## Problem to work on
In the ClickHouse appendices, what duration does the "for" field give for the alert named CHReplicationLag?

## Study text
- - - - - - -
SELECT country, device, sum(c) FROM events GROUP BY country, device, toStartOfHour(ts); -- should hit projection

Appendix H — Dashboards and Alerts

# Prometheus scrape
- job_name: 'clickhouse'
  static_configs:
    - targets: ['ch-01a:9363','ch-01b:9363']

{
  "title": "ClickHouse Overview",
  "panels": [
    {"type":"stat","title":"Queries/s","targets":[{"expr":"rate(clickhouse_queries[1m])"}]},
    {"type":"timeseries","title":"Read Bytes/s","targets":[{"expr":"rate(clickhouse_read_bytes[1m])"}]},
    {"type":"timeseries","title":"Background Merges","targets":[{"expr":"rate(clickhouse_background_pool_task[1m])"}]}
  ]
}

# Alerts
- alert: CHHighParts
  expr: max by(table) (clickhouse_parts{active="1"}) > 10000
  for: 10m
- alert: CHReplicationLag
  expr: max(clickhouse_replication_queue_size) > 1000
  for: 5m

Appendix I — Settings Cheat Sheet

- max_threads: bound by CPU cores
- max_memory_usage: per-query limit; set generous but safe
- max_partitions_per_insert_block: reduce for small batches
- max_bytes_before_external_group_by: enable spill
- prefer_localhost_replica: true for Distributed
- load_balancing: round_robin|in_order|nearest_hostname

Appendix J — Backup/Restore Automation

#!/usr/bin/env bash
set -euo pipefail
STAMP=$(date +%F-%H%M)
ch-client --secure -q "BACKUP DATABASE default TO S3('s3://backups/ch/$STAMP', '$S3_KEY', '$S3_SECRET') SETTINGS compression_method='zstd'"

# Restore
ch-client --secure -q "RESTORE DATABASE default AS default_restored FROM S3('s3://backups/ch/$STAMP', '$S3_KEY', '$S3_SECRET')"

Appendix K — Security Hardening

- Enable TLS for native(9000)/HTTP(8443)
- - - - - - -
## Supplied information
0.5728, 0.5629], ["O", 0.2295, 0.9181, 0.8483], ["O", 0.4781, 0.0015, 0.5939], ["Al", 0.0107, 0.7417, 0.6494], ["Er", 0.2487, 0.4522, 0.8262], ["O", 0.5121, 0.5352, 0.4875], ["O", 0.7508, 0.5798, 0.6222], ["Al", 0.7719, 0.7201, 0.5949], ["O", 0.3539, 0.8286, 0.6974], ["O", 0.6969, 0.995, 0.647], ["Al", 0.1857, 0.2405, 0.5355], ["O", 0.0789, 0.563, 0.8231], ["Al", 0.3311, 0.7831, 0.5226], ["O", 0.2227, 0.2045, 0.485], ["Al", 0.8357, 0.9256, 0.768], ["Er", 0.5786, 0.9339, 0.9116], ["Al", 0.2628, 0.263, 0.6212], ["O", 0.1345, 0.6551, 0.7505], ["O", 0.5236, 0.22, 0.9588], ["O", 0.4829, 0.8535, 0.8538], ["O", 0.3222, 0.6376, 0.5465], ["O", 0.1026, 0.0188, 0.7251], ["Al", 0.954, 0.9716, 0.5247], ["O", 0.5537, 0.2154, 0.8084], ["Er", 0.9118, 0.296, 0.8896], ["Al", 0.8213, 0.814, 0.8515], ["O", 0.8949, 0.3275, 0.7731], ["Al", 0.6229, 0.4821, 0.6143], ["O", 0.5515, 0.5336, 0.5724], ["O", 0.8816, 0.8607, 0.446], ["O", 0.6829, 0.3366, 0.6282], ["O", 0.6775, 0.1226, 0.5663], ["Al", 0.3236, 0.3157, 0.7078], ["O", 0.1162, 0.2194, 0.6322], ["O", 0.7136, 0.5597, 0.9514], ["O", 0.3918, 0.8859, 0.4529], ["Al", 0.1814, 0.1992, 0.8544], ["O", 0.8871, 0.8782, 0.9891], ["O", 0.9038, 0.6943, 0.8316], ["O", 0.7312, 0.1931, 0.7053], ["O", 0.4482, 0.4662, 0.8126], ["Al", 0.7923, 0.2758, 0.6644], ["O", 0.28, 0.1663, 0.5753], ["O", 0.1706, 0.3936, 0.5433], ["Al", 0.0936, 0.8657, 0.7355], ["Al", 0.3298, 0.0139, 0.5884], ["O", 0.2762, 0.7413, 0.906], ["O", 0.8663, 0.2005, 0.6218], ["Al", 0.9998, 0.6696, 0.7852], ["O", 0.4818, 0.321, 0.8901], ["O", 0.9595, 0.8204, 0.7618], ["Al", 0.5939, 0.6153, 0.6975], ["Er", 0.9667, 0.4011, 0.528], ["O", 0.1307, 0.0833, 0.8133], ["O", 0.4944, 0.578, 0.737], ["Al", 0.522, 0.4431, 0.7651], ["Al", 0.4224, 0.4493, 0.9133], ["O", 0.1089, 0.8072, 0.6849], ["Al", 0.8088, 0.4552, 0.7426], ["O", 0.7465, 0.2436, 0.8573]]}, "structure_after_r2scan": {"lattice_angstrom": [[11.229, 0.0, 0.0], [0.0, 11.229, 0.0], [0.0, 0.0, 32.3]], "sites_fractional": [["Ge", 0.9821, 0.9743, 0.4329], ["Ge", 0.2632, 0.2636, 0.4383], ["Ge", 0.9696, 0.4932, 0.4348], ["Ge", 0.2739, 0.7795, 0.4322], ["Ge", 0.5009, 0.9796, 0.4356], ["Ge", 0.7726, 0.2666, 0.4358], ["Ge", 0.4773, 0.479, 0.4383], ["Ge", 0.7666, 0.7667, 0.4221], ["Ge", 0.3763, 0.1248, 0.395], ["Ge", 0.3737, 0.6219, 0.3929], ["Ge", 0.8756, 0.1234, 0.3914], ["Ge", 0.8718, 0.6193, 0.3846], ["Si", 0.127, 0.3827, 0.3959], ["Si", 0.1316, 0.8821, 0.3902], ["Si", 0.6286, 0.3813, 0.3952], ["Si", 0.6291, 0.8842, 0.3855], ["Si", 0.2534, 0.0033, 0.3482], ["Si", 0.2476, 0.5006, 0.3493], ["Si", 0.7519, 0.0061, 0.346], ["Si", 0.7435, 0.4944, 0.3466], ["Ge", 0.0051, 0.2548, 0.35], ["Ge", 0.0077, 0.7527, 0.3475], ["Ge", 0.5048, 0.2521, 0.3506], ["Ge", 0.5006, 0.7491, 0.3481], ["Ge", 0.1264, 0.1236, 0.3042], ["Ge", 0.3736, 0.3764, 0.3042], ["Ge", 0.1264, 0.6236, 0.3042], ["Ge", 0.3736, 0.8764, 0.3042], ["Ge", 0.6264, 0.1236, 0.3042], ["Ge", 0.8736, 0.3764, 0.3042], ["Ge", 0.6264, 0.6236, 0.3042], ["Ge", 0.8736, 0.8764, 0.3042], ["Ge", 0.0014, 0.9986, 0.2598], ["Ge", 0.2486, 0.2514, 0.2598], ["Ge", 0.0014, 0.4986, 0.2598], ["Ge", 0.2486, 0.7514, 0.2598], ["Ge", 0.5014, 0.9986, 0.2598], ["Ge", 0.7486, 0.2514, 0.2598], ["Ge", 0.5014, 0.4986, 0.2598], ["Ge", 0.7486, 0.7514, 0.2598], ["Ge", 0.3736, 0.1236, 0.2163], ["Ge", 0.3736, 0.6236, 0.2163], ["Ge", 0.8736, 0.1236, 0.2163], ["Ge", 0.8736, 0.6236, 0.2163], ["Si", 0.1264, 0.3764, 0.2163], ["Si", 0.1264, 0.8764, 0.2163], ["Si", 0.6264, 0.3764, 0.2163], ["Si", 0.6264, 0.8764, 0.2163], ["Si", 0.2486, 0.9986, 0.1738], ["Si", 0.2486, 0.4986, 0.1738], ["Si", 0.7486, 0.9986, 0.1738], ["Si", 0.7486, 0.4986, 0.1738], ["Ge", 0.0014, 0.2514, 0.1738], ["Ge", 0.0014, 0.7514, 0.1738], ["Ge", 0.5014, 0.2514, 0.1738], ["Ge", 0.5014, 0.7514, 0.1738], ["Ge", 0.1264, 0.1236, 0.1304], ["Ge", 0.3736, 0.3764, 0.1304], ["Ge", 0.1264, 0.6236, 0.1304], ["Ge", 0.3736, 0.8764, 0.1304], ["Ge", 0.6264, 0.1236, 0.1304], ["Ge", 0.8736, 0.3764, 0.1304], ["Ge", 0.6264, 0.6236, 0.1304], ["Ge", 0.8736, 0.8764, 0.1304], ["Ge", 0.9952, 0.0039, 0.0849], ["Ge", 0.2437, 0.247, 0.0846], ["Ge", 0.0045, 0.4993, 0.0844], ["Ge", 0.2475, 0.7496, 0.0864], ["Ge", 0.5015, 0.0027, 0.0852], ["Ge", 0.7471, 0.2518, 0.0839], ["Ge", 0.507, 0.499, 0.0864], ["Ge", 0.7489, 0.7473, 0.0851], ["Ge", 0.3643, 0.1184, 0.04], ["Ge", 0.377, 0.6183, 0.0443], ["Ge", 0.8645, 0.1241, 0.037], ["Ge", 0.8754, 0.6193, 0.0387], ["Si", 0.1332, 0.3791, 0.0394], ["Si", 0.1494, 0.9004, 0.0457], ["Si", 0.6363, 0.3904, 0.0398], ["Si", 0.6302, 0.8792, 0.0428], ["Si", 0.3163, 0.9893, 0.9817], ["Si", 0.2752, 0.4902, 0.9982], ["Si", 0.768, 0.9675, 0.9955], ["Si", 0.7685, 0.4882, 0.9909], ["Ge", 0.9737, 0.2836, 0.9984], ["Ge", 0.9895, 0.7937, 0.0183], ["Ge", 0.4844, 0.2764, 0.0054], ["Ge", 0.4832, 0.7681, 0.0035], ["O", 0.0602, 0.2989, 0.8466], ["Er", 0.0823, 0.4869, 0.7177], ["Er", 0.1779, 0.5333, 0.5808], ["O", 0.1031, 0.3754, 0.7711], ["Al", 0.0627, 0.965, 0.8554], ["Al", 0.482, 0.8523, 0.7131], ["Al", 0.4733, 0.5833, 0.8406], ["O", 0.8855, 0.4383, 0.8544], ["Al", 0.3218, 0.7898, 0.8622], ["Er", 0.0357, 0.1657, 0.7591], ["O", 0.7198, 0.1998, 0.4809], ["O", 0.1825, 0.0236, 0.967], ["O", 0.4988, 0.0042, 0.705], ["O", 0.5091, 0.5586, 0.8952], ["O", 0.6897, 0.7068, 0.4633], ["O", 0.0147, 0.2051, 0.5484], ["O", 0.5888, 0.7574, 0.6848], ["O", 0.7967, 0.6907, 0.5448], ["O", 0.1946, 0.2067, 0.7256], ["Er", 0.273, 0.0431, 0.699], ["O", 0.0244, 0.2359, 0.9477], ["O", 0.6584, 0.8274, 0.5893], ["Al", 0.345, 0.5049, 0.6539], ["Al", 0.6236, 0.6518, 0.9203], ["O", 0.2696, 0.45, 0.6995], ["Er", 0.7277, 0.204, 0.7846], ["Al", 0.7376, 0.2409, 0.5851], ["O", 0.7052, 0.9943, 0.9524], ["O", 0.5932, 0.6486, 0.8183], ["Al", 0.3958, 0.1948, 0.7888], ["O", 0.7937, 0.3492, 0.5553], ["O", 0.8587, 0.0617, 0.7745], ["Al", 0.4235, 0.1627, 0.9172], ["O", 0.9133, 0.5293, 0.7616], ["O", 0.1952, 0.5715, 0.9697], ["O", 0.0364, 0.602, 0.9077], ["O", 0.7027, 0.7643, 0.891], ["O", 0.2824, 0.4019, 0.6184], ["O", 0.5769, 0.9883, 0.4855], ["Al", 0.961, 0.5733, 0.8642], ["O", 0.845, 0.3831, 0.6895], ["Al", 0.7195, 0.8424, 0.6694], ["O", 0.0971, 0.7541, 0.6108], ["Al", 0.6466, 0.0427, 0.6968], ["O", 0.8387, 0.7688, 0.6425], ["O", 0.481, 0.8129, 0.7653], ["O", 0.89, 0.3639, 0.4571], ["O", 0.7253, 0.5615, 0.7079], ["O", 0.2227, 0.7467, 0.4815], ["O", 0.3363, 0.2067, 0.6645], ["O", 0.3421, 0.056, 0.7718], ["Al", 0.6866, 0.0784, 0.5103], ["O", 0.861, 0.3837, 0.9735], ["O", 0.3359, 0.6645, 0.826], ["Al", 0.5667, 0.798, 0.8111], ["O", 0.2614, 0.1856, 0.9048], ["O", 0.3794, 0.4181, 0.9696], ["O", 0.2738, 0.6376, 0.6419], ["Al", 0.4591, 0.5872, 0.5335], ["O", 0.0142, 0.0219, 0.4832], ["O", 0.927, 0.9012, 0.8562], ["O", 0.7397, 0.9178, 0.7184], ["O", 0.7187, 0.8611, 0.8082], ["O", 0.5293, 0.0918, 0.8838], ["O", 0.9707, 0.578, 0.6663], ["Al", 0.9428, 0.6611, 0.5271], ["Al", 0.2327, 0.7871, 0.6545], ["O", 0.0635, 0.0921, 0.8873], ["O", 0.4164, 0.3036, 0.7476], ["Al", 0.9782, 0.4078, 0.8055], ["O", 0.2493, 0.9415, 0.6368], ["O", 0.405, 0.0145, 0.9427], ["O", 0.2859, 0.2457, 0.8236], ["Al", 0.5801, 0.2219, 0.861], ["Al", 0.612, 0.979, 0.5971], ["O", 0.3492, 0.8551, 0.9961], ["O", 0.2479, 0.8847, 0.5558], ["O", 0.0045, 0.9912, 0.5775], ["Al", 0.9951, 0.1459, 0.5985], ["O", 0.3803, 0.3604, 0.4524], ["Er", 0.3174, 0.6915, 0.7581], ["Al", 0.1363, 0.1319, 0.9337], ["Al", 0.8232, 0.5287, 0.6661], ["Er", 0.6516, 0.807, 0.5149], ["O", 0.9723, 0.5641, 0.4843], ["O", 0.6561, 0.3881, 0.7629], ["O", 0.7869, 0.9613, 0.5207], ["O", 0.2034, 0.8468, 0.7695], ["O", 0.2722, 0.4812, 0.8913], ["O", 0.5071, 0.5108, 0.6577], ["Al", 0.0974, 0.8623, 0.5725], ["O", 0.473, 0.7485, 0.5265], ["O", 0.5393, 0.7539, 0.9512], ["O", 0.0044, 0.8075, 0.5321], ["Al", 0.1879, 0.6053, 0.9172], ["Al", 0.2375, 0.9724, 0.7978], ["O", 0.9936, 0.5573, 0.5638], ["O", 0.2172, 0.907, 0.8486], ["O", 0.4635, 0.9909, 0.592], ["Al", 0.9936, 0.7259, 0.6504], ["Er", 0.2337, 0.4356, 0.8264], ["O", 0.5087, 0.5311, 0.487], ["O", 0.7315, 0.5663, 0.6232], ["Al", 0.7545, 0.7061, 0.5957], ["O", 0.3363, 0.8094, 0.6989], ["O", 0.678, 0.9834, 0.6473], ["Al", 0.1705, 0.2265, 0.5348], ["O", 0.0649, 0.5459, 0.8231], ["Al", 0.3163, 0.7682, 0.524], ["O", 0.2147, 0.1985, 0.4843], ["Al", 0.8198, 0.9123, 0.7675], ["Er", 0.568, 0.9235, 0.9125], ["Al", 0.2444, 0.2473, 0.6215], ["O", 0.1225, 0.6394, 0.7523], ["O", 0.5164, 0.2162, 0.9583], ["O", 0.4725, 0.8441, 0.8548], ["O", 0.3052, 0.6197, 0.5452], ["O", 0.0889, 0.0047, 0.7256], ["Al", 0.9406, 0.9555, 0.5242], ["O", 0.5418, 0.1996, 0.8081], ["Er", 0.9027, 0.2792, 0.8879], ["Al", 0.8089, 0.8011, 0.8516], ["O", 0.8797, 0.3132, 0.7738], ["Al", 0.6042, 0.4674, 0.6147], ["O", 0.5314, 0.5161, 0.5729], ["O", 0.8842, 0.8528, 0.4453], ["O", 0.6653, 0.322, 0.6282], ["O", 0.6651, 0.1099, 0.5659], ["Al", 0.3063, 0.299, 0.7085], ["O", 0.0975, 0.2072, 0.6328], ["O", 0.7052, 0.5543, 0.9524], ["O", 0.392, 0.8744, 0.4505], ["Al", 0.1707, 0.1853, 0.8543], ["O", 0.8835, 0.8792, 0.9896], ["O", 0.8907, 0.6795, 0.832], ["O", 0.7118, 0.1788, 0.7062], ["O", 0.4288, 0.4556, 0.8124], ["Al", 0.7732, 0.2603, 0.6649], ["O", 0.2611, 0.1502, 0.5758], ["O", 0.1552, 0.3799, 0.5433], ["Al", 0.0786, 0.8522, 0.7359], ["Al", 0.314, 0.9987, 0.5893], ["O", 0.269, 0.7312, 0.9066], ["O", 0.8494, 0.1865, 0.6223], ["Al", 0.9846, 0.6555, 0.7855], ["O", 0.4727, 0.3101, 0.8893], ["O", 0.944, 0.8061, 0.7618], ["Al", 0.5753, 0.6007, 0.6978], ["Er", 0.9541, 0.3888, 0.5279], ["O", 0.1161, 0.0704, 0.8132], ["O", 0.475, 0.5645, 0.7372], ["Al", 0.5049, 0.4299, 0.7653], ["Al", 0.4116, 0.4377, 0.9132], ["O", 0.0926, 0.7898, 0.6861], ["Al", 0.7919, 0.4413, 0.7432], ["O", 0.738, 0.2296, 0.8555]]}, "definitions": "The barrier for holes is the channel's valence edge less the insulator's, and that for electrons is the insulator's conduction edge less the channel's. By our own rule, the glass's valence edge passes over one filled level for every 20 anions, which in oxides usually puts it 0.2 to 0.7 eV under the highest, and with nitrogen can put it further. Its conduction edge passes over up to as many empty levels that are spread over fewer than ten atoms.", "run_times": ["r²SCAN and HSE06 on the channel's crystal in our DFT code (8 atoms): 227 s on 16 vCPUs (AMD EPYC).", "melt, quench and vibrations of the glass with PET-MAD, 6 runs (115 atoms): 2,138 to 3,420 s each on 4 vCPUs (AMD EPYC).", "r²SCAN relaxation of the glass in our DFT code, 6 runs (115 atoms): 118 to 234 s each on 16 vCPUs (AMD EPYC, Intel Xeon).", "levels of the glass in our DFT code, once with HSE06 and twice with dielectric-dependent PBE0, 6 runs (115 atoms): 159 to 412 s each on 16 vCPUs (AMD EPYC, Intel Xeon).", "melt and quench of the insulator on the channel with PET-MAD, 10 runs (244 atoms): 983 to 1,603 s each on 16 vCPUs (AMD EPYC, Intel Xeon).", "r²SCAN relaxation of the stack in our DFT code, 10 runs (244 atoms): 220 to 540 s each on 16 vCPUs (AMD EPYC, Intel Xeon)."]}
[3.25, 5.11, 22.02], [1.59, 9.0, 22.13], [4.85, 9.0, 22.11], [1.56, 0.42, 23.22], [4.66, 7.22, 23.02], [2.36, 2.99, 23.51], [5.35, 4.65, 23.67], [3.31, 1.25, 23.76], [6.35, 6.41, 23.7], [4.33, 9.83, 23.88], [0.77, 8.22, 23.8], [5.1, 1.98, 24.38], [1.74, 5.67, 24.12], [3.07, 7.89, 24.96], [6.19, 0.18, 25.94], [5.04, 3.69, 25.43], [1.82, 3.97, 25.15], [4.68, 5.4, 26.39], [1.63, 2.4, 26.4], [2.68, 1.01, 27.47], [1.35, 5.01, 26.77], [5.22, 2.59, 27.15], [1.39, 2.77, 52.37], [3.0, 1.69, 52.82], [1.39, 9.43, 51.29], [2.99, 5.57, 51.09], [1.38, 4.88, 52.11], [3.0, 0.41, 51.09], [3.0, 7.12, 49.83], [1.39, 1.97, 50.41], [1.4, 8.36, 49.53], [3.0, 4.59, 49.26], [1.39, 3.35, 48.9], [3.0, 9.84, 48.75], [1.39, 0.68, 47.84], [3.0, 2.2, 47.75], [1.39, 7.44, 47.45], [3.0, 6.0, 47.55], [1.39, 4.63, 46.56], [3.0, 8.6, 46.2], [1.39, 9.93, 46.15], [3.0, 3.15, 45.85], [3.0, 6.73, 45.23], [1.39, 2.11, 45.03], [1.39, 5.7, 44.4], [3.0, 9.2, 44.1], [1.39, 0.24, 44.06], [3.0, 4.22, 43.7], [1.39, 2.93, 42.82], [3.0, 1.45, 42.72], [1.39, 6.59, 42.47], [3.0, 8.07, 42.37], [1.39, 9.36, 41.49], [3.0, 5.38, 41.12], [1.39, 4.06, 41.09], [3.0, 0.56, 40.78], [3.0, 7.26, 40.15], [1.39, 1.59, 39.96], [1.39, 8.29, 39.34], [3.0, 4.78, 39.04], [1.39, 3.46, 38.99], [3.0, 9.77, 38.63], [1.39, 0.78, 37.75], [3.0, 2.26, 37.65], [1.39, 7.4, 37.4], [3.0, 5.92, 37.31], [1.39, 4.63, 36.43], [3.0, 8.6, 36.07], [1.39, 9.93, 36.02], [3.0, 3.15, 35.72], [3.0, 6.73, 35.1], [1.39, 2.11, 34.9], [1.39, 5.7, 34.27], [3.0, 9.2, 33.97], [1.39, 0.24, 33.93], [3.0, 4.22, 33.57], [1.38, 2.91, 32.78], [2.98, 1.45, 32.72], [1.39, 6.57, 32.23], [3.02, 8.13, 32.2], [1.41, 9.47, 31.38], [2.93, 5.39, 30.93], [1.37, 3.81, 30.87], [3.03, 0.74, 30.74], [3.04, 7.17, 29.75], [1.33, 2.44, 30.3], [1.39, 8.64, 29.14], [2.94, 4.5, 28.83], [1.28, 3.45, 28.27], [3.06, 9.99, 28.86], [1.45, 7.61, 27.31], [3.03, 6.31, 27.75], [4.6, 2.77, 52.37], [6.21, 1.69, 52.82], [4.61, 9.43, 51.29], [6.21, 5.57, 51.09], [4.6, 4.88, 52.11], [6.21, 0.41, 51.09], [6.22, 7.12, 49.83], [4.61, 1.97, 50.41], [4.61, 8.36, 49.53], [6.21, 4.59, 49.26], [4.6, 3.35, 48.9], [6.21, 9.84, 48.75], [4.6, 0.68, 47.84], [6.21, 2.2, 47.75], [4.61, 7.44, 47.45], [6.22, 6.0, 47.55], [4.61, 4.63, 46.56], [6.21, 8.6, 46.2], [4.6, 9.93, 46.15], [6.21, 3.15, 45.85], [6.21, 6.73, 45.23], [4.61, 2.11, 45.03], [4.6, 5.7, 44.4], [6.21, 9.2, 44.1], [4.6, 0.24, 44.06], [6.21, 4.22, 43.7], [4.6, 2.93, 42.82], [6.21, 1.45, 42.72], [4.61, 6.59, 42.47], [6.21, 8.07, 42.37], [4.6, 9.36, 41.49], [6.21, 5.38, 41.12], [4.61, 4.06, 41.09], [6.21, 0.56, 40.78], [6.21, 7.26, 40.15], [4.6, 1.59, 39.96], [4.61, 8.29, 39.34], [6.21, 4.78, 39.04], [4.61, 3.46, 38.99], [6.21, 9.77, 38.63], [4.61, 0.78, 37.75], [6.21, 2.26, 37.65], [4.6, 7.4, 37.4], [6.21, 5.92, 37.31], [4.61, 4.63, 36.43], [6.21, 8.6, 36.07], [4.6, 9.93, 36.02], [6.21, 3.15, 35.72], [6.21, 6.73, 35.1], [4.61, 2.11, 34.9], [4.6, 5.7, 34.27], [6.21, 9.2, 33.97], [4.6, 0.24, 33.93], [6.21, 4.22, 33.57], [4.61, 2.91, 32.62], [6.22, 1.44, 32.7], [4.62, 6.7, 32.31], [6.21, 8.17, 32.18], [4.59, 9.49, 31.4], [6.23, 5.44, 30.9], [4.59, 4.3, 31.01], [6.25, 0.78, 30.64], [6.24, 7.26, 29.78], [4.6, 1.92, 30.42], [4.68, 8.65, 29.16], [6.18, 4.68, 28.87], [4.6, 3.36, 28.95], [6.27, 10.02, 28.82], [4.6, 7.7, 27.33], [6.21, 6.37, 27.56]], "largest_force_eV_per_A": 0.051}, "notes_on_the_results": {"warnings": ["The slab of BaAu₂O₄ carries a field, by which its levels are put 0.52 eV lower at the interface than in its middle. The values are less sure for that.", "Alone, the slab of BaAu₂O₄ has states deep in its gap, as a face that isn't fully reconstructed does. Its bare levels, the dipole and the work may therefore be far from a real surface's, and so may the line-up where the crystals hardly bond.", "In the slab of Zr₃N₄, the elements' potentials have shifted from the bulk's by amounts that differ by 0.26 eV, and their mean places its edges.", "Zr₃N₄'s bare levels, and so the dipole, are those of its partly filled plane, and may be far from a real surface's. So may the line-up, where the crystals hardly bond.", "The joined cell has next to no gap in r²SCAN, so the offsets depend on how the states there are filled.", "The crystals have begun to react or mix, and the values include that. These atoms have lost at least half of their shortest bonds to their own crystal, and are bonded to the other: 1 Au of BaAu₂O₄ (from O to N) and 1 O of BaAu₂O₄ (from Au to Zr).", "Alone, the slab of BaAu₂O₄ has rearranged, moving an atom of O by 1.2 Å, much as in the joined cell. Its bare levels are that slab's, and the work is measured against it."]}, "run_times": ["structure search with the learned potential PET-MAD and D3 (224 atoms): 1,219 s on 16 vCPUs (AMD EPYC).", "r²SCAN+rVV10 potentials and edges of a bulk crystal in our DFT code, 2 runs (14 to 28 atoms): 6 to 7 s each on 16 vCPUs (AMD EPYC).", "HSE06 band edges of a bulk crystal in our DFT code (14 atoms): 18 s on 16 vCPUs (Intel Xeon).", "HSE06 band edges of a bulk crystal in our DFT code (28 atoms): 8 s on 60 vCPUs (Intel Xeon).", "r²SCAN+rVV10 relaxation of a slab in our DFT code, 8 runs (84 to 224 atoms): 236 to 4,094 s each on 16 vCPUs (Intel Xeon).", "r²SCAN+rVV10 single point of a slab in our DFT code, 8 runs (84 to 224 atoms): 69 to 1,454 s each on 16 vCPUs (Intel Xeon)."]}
- - - - - - -
## Written response
5m